Hen Kai Pan story and art by Eldo Yoshimizu | Published by Titan Comics

Some earth activists wear Birkenstocks, and some wear leather, swig bourbon and smoke Che cigarettes. Yoshimizu falls into the latter category. The author of Ryuko and the illustrator of Gamma Draconis has created a new manga that grapples with the pressing issues of our times. Hen Kai Pan, in Yoshimizu’s words, is a response to “issues such as climate change, food crises and deforestation.”

The idea for the story started with a question: What if the Earth had a will of it’s own? What would happen if that will manifested, how would it react to humanity and the destruction that we unleash on the planet? Hen Kai Pan tells the story of Earth’s five guardian spirits as they grapple with the question, what to do about humankind. As they argue about the solution, one of them Nila decides to take matters into her own hands. In biblical style, she decides to wipe the planet clean of not just humans, but all life in general.

I wish I could post some of Yoshimizu’s colour illustrations for Hen Kai Pan, but copyright laws prevent me. He has a bunch on Twitter, though, so you can check them out there. What I can post are some interiors from the manga. The first thing that attracted me to Hen Kai Pan, back before I knew the premise of the story, was the universality of the characters. I was drawn to an illustration of a beautiful black woman with three heads and six arms. I was intrigued by the image and took note of the name Hen Kai Pan. Later, I came across an illustration of what looked like a young Inuk woman, then another picture that looked like a portrait of an indigenous man, perhaps from South America. All were connected by the name Hen Kai Pan.



I was honestly surprised that a manga artist was working on a manga that featured people of colour. I have shelves of manga, and only one series has POC characters. I was also attracted to Yoshimizu’s art style. I really love the use of ink wash in his panels. The technique really allows him to capture various skin tones, and it lends a softness and realism to his work, especially when he is rendering animals. Hen Kai Pan is slated to be released this week on April 12th. Hopefully my busy work schedule will abate enough to allow me to write a longer review of the manga once I’ve read it. Fingers crossed!

- AIM OF THE TASK:
According to the quoted passage on the manga Hen Kai Pan, which guardian spirit decides to take matters into her own hands?

- SUPPLIED MATERIAL:
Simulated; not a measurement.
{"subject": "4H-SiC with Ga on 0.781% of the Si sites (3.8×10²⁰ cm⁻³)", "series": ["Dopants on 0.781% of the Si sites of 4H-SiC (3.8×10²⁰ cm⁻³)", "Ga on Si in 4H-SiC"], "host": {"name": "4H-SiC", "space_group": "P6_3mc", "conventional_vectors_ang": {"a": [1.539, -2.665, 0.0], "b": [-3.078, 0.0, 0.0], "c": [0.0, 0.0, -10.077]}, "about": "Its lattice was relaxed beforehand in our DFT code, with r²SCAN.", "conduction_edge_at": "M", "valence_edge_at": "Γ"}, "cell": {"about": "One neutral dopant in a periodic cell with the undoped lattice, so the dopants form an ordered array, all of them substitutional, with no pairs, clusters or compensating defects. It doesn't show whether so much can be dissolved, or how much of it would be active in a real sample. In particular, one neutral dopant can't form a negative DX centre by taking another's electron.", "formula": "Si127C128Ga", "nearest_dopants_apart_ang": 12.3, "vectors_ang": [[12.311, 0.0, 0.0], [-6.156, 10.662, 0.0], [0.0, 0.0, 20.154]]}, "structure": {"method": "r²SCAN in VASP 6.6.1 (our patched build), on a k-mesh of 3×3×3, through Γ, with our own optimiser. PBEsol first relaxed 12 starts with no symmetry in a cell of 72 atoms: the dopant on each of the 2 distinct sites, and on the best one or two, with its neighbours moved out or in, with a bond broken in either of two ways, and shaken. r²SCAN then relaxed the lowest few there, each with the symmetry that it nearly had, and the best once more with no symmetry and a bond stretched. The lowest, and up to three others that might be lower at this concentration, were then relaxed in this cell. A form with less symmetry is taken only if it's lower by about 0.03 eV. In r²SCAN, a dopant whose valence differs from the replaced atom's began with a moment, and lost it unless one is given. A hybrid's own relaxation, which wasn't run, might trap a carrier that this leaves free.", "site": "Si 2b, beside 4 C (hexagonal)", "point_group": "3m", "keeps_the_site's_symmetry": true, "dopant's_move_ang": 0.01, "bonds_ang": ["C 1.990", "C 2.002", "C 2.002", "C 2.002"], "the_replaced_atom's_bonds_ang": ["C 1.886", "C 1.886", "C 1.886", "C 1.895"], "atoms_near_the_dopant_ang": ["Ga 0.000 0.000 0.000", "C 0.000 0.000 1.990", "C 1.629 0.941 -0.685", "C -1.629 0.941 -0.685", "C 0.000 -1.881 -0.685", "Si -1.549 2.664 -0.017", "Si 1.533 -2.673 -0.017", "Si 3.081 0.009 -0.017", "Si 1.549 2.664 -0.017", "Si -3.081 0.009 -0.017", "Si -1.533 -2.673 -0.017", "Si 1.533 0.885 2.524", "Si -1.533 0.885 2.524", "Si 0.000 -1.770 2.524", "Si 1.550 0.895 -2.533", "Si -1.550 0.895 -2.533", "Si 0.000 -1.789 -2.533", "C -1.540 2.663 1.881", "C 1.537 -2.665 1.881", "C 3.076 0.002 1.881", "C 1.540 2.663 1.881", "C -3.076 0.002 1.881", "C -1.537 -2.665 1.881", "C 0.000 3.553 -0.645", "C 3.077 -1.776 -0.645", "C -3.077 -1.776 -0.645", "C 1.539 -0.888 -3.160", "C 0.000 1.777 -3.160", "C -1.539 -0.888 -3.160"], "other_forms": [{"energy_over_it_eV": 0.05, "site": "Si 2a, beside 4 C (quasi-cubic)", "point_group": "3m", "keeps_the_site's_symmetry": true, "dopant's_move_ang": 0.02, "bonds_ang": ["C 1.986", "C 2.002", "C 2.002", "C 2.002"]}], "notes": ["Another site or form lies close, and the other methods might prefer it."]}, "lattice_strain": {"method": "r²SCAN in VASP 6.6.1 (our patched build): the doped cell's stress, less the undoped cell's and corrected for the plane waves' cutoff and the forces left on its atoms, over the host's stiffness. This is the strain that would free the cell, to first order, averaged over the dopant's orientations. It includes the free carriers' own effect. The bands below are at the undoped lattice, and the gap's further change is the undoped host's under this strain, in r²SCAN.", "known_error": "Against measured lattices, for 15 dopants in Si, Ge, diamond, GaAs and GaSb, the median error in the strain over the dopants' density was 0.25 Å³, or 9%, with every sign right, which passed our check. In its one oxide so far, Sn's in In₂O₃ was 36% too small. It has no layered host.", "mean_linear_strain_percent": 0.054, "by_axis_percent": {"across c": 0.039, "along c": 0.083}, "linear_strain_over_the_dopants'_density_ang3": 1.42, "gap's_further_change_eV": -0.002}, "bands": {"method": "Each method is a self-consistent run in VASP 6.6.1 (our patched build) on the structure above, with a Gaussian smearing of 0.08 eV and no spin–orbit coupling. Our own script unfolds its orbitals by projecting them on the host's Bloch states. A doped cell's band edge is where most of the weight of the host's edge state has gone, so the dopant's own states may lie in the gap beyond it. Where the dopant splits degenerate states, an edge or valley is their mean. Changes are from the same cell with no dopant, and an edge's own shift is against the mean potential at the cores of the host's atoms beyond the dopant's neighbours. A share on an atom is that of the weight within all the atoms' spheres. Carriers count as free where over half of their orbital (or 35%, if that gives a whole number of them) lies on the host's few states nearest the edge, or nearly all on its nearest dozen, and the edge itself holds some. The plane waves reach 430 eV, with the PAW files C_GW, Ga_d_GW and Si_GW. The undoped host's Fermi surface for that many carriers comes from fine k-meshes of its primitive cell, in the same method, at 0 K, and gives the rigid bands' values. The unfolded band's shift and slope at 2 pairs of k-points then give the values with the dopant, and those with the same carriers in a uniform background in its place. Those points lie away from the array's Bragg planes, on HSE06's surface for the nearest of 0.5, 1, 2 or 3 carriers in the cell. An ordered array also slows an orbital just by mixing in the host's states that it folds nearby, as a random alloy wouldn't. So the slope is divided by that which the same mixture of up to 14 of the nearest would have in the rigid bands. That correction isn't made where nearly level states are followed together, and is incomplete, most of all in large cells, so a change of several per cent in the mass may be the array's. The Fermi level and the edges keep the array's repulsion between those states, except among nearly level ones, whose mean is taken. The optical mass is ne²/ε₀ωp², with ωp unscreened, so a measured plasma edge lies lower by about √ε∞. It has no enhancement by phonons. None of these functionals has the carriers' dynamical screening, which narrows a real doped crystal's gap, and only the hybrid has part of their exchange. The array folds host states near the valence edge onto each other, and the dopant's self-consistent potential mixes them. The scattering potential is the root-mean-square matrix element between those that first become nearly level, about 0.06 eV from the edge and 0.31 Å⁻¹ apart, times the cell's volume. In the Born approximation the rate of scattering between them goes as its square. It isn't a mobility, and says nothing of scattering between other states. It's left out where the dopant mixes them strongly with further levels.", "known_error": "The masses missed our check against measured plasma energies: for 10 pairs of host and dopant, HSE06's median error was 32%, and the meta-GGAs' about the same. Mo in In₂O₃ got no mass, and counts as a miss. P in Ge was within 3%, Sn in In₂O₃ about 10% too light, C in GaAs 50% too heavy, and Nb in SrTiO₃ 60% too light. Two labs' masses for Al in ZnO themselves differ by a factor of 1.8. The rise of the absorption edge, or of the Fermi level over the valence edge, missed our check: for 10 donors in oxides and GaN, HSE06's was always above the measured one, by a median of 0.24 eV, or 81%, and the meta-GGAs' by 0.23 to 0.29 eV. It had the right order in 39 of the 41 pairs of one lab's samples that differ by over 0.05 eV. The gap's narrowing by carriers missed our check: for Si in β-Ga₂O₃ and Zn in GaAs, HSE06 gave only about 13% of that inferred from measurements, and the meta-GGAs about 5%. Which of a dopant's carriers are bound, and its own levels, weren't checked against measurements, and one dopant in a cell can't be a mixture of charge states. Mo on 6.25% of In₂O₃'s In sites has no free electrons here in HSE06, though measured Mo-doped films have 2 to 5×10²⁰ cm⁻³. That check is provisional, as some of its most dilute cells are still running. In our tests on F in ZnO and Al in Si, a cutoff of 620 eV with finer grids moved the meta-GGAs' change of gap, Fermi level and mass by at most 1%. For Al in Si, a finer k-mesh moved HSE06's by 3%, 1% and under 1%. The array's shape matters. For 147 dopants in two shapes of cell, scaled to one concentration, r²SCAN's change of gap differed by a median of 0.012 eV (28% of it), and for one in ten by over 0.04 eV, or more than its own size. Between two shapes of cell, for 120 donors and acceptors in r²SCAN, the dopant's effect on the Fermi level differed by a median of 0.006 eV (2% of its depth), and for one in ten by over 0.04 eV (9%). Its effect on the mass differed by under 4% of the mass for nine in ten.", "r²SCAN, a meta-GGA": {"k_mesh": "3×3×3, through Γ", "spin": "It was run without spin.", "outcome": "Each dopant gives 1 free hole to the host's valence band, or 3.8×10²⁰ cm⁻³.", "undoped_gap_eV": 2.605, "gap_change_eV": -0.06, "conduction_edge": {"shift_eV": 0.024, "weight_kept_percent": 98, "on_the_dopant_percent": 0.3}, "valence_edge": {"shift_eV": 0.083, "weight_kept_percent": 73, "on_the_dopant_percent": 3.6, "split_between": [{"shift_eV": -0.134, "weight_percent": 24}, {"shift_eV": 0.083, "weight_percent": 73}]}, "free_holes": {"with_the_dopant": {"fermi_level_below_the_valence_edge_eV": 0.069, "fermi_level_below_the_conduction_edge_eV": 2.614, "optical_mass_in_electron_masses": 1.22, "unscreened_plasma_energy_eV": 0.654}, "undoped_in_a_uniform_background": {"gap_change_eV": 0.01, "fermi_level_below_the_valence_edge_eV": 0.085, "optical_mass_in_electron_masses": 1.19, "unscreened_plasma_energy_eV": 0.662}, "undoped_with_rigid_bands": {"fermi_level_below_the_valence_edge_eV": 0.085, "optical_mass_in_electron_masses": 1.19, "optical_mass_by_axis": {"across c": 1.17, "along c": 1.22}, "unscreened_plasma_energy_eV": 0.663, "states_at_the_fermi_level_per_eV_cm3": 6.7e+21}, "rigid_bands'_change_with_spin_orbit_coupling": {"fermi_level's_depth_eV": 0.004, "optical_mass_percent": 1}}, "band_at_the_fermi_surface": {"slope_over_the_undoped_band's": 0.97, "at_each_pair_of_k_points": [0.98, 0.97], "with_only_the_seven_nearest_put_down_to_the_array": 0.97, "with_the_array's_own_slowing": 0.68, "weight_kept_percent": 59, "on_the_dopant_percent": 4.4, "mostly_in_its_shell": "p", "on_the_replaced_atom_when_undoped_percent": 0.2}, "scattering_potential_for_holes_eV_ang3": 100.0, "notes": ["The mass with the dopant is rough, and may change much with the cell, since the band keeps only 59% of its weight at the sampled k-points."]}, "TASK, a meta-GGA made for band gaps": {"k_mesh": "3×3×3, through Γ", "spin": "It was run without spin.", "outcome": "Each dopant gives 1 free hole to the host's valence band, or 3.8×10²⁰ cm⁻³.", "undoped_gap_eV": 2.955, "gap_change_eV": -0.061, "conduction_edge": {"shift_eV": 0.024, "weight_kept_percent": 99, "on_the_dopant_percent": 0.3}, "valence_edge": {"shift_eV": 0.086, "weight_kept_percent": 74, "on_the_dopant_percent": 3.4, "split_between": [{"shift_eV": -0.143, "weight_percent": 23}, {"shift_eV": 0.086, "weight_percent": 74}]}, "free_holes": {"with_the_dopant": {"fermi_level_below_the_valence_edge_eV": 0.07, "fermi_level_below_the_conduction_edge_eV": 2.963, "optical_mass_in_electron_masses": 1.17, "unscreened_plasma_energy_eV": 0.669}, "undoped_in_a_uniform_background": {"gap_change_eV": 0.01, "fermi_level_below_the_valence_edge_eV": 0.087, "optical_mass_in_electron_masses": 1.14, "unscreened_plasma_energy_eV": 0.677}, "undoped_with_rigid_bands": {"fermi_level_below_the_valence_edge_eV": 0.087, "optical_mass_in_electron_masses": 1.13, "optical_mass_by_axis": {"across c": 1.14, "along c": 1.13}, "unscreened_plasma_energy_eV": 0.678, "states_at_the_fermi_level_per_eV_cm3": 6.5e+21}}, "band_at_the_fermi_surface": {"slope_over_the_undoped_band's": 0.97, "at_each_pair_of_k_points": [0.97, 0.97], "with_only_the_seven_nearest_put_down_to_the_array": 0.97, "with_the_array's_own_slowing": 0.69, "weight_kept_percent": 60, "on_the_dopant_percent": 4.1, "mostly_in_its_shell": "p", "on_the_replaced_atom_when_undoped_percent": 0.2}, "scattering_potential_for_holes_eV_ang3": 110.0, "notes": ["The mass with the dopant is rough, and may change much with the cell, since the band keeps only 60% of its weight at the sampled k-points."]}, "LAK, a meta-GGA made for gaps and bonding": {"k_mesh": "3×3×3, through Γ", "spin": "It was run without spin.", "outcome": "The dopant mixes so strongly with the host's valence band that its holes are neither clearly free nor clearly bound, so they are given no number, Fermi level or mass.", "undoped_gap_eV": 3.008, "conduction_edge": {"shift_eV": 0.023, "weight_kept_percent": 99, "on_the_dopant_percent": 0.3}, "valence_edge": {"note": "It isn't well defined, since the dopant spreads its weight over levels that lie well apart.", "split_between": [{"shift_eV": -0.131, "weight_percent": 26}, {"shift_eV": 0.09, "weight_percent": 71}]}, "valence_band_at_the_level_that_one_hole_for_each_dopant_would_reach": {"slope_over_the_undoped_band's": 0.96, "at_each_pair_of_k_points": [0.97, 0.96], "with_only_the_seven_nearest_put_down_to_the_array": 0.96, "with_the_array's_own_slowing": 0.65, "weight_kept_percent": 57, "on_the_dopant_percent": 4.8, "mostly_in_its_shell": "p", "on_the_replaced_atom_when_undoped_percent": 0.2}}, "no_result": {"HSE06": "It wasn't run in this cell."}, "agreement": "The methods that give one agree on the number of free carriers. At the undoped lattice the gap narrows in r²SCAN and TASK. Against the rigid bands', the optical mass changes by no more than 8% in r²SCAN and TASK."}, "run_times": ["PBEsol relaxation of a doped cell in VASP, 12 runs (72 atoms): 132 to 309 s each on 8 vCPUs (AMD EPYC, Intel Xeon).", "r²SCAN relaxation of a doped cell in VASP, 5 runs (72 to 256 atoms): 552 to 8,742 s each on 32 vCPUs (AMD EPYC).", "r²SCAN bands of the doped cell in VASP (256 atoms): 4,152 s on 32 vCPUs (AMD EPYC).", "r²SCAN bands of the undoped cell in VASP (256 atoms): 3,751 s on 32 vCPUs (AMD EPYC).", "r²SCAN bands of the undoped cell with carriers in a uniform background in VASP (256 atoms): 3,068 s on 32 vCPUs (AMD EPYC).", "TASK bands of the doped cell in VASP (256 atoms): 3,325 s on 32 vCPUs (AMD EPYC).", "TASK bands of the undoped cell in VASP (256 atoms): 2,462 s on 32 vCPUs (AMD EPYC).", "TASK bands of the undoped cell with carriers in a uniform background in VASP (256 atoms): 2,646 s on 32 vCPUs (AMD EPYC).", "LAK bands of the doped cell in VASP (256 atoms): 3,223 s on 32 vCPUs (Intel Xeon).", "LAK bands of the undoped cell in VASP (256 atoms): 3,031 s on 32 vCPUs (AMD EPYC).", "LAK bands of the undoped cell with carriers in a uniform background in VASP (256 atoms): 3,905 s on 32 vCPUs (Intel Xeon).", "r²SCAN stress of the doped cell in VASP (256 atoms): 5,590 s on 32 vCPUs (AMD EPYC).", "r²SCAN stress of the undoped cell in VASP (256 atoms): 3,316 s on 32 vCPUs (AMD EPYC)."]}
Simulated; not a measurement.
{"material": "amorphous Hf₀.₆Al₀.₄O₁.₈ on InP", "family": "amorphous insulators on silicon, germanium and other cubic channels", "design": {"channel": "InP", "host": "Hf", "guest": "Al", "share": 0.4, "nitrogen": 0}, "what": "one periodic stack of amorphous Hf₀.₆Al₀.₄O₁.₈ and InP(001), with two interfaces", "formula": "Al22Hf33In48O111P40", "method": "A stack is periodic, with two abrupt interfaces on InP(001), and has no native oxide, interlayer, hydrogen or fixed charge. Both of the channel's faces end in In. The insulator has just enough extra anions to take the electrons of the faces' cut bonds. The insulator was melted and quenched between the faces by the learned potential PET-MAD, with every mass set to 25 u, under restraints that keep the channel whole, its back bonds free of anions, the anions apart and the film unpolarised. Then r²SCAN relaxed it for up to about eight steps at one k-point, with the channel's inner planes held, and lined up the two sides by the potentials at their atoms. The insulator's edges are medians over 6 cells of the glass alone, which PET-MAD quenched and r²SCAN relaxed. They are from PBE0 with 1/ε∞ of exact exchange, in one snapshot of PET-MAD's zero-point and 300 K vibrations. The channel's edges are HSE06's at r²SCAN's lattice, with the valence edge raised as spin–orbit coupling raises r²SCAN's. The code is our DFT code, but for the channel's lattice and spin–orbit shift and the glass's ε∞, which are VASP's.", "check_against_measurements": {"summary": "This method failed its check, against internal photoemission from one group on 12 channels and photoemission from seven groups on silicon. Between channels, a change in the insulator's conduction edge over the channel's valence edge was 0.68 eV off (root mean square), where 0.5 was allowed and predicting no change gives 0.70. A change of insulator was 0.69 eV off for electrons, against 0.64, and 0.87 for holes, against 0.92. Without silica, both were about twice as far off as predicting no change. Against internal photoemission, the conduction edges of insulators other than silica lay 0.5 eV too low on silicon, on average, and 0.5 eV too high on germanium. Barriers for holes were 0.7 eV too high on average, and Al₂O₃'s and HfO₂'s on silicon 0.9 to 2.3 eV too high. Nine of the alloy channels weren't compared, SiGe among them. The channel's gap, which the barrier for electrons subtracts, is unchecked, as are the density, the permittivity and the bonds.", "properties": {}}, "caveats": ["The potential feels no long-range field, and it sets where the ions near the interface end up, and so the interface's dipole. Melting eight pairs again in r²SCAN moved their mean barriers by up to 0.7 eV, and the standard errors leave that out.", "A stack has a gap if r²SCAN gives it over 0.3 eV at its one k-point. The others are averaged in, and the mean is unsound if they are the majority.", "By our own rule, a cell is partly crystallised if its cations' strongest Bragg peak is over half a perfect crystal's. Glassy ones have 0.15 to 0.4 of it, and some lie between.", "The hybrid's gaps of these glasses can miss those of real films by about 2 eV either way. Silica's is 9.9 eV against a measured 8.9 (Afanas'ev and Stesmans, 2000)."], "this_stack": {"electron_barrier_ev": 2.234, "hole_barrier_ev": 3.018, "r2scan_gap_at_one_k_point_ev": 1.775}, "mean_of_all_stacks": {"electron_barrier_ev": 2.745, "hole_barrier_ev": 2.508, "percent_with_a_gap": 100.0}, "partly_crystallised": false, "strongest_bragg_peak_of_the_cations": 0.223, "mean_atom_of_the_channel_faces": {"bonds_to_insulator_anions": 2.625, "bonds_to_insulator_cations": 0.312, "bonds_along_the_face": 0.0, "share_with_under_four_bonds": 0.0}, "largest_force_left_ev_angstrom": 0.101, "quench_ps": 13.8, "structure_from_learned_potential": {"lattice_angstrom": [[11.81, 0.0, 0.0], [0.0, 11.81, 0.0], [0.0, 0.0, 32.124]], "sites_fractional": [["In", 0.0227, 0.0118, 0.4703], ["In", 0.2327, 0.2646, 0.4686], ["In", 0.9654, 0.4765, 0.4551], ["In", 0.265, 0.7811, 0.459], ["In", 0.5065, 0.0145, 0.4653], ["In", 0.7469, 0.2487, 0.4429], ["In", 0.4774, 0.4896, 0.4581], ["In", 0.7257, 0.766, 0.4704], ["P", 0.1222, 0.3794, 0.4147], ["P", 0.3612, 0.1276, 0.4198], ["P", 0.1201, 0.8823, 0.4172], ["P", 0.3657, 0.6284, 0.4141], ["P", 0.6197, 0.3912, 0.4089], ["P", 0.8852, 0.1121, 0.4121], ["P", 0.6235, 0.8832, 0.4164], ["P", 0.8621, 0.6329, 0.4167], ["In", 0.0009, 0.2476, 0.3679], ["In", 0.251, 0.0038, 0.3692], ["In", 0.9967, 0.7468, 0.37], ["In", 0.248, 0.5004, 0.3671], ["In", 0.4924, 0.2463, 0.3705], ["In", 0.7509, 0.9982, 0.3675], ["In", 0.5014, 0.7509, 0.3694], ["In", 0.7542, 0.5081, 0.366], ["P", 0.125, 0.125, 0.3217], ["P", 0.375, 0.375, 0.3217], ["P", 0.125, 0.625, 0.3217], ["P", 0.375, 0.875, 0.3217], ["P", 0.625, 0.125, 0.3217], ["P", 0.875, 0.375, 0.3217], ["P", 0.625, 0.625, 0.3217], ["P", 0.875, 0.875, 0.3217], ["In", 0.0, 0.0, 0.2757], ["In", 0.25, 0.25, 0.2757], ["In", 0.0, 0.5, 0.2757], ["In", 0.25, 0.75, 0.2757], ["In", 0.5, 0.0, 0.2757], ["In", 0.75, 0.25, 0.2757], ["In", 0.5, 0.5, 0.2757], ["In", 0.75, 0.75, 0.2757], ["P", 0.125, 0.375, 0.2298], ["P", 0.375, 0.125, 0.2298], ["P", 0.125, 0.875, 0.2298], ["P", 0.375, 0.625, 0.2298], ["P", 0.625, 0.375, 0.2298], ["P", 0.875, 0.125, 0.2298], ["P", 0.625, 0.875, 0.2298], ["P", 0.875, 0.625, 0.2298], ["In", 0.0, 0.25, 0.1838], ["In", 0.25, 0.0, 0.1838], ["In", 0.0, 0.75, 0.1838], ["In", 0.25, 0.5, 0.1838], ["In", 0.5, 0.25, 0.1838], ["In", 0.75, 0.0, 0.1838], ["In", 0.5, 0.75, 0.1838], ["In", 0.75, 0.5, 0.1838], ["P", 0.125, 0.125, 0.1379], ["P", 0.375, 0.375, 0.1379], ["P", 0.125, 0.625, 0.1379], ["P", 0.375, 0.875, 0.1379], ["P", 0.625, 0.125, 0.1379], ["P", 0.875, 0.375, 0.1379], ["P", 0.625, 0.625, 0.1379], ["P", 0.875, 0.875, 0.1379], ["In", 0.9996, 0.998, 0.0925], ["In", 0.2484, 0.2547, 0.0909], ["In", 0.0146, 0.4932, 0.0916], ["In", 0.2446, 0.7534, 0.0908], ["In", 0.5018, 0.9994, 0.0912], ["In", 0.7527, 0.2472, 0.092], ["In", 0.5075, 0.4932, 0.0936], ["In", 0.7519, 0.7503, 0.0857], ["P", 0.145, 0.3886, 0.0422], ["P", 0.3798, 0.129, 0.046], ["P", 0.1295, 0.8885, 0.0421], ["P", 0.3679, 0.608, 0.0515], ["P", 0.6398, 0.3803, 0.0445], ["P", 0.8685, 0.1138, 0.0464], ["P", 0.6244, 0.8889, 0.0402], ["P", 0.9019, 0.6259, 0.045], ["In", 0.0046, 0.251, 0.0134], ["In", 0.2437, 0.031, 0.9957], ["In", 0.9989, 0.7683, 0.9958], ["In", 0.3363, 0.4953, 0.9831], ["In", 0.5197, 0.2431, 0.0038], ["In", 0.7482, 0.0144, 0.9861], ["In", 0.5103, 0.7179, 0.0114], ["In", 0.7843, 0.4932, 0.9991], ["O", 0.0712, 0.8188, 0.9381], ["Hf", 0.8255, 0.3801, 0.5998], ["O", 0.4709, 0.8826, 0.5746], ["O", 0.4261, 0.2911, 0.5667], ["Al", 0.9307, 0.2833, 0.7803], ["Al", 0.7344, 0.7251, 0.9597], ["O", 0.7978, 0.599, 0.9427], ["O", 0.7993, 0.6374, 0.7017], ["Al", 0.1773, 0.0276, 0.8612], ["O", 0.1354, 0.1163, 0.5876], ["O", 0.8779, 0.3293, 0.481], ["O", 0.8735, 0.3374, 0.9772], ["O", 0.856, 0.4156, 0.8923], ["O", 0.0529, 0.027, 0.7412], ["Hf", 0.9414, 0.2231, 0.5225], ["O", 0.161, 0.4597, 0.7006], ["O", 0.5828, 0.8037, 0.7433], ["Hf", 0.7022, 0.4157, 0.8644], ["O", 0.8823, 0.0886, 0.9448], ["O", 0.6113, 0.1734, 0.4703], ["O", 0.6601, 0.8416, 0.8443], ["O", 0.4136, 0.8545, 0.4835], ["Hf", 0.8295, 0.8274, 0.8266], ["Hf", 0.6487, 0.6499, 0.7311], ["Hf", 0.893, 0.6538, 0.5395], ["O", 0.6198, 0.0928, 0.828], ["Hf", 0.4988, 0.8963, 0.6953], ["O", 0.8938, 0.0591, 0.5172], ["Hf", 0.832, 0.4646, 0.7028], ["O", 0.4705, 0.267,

- TASK RESPONSE:
Nila